• TASK REQUIREMENTS: Go through the material and copy every line in which "PBEsol" appears.

• EXCERPTED DATA:
BEGIN
Relaxed structures: Zn5S3Se2

Films of Zn5S3Se2 with (11-20) faces were cut to different thicknesses. Each has the bulk's composition, and bare surfaces. Indices refer to the conventional cell of the ordered crystal (R3m). The in-plane lattice was held at the bulk's, and all atoms relaxed.

The (11-20) surface of Zn5S3Se2 (R3m), 3.9 Å film, relaxed in PBEsol (VASP):
20
Lattice="15.9847 0 0 -0.9346 6.6289 0 0 0 14.9327" pbc="T T F"
Se 1.823 3.515 6.191
Se 14.292 5.304 6.237
S 5.236 1.84 6.423
S 11.462 2.705 6.409
S 8.627 0.221 6.46
Zn 9.391 2.224 7.146
Zn -0.38 3.507 7.094
Zn 6.51 0.168 7.223
Zn 3.113 1.784 7.195
Zn 12.193 4.696 7.173
Zn 6.043 3.482 7.71
Zn 2.646 5.099 7.738
Zn 0.087 0.193 7.838
Zn 12.66 1.381 7.76
Zn 8.924 5.538 7.786
S 8.16 3.536 8.472
S 4.769 5.155 8.51
S 10.995 6.019 8.523
Se 2.29 0.201 8.742
Se 14.76 1.989 8.696

The (11-20) surface of Zn5S3Se2 (R3m), 5.8 Å film, relaxed in PBEsol (VASP):
30
Lattice="15.9847 0 0 -0.9346 6.6289 0 0 0 16.8655" pbc="T T F"
Se 1.957 3.785 6.25
Se 14.287 5.484 6.277
S 5.364 1.961 6.425
S 11.528 2.6 6.418
S 8.722 0.023 6.458
Zn -0.331 3.619 6.822
Zn 6.534 0.124 6.948
Zn 3.162 1.849 6.869
Zn 9.4 2.118 6.924
Zn 12.148 4.695 6.93
Se 2.265 0.27 8.433
Zn 12.324 1.738 8.433
Se 14.777 2.061 8.433
Zn 5.913 3.019 8.433
S 8.234 3.41 8.433
Zn 2.537 4.765 8.433
S 4.853 5.15 8.433
Zn 8.626 5.735 8.433
S 10.984 6.015 8.433
Zn 14.861 6.47 8.433
Zn 6.534 0.124 9.918
Zn 9.4 2.118 9.942
Zn 12.148 4.695 9.936
Zn 3.162 1.849 9.997
Zn -0.331 3.619 10.043
S 8.722 0.023 10.407
S 5.364 1.961 10.44
S 11.528 2.6 10.447
Se 1.957 3.785 10.615
Se 14.287 5.484 10.589

The (11-20) surface of Zn5S3Se2 (R3m), 7.7 Å film, relaxed in PBEsol (VASP):
40
Lattice="15.9847 0 0 -0.9346 6.6289 0 0 0 18.7982" pbc="T T F"
Se 1.957 3.735 6.157
Se 14.291 5.45 6.218
S 5.378 1.945 6.42
S 11.513 2.652 6.417
S 8.721 0.076 6.479
Zn 3.191 1.871 6.94
Zn -0.306 3.63 6.857
Zn 9.421 2.143 7.032
Zn 12.188 4.705 7.036
Zn 6.557 0.154 7.077
Zn 2.563 4.797 8.248
Zn 12.365 1.715 8.33
Zn 5.934 3.069 8.342
Zn 8.685 5.727 8.347
Zn 14.956 6.538 8.261
Se 14.796 2.071 8.445
Se 2.324 0.289 8.485
S 8.245 3.429 8.494
S 4.86 5.164 8.494
S 11.012 6.024 8.491
S 8.713 0.115 10.304
S 5.327 1.849 10.304
S 11.479 2.71 10.307
Se 1.856 3.604 10.313
Se 14.329 5.386 10.354
Zn 9.153 2.413 10.452
Zn 15.424 3.223 10.537
Zn 11.898 5.029 10.469
Zn 5.467 6.384 10.456
Zn 3.03 1.483 10.551
Zn 6.09 3.468 11.721
Zn 12.655 1.39 11.762
Zn 8.953 5.457 11.766
Zn 0.161 0.316 11.941
Zn 2.723 5.185 11.858
S 8.253 3.391 12.319
S 4.911 5.26 12.379
S 11.046 5.966 12.382
Se 2.424 0.42 12.642
Se 14.759 2.136 12.58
END
• EXERCISE ANSWER:
The (11-20) surface of Zn5S3Se2 (R3m), 3.9 Å film, relaxed in PBEsol (VASP):
The (11-20) surface of Zn5S3Se2 (R3m), 5.8 Å film, relaxed in PBEsol (VASP):
The (11-20) surface of Zn5S3Se2 (R3m), 7.7 Å film, relaxed in PBEsol (VASP):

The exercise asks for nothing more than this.